- _About this exercise_: Would you return the lines from the one that contains "Nb2WCN2 [Pm] was" to the last line of the entries below, exactly and with nothing added?

Stored items:
First-principles data

Within DFT-PBE, LuBiAl2O6 [R3] is found to have a hole mass (harmonic mean over directions) of 1.610 m_e.

As measured, Cd0.5Zn0.5S0.5Se0.5 (wurtzite, P63mc) has a band gap of 2.45 eV (film, 300 K, optical transmission). CdZnSSe [P3m1] (+2% biaxial strain in the (0001) plane) was studied in GW (G₀W₀@PBE), where its computed band gap equals 1.31 eV.

Within MACE-MPA-0 (machine-learned potential), Zr3Ti5Si8 [Pmm2] (pressure: 2 GPa) is found to have a volume of 15.8 Å³ per atom.

Within HSE06@PBE, calcium cyanamide [R-3m] (strained +3% in shear between [0001] and [1-100]) is found to have a computed band gap of 4.75 eV.

MoP2 [C2/m] was studied in SevenNet-0 (machine-learned potential), where its volume equals 14.7 Å³ per atom.

Within PET-OMat-S (machine-learned potential), B4Ge [R-3m] is found to have an elastic constant C44 of 89.44 GPa.

Within DFT-PBEsol, MnCoW2O8 [P2] (uniaxially strained by -2.25% along [001]) is found to have a magnetic moment of 0.63 μB per atom.

Within DFT-PBEsol, Pb2ZrSnO6 [P4/mmm] is found to have a density of 8.614 g/cm³, a mean distance to the nearest neighbour of 2.211 Å, a lattice constant a of 4.124 Å, a lattice constant c of 8.163 Å and a mean distance from the Pb site to its 12 nearest neighbours of 2.906 Å.

Nb2WCN2 [Pm] was studied in DFT-PBEsol, where its volume equals 11.2 Å³ per atom.

C15 HfZn2 [Fd-3m] (strained +4.5% in shear between [001] and [110]) was studied in DFT-PBEsol, where its density of states within about 0.2 eV of the Fermi level equals 1.103 states/eV per atom, its energy relative to the unstrained cell equals 6.419 meV/atom and its shear stress equals 2.975 GPa.

Within PET-OMat-S (machine-learned potential), zinc silicon nitride [P3m1] is found to have a formation energy of -0.52 eV per atom.

When unstrained MnS (α, Fm-3m) is measured, the ordered moment is 5 μB (for Mn, 4.2 K). alpha-manganese monosulfide (using the CdS cell parameters) was studied in PBE+SOC, where its density of states within about 0.2 eV of the Fermi level equals 0.281 states/eV per atom, its mean Fermi velocity equals 3.359 10⁵ m/s and its largest spin moment on one atom equals 4.462 μB.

- _Response area_:
Nb2WCN2 [Pm] was studied in DFT-PBEsol, where its volume equals 11.2 Å³ per atom.

C15 HfZn2 [Fd-3m] (strained +4.5% in shear between [001] and [110]) was studied in DFT-PBEsol, where its density of states within about 0.2 eV of the Fermi level equals 1.103 states/eV per atom, its energy relative to the unstrained cell equals 6.419 meV/atom and its shear stress equals 2.975 GPa.

Within PET-OMat-S (machine-learned potential), zinc silicon nitride [P3m1] is found to have a formation energy of -0.52 eV per atom.

When unstrained MnS (α, Fm-3m) is measured, the ordered moment is 5 μB (for Mn, 4.2 K). alpha-manganese monosulfide (using the CdS cell parameters) was studied in PBE+SOC, where its density of states within about 0.2 eV of the Fermi level equals 0.281 states/eV per atom, its mean Fermi velocity equals 3.359 10⁵ m/s and its largest spin moment on one atom equals 4.462 μB.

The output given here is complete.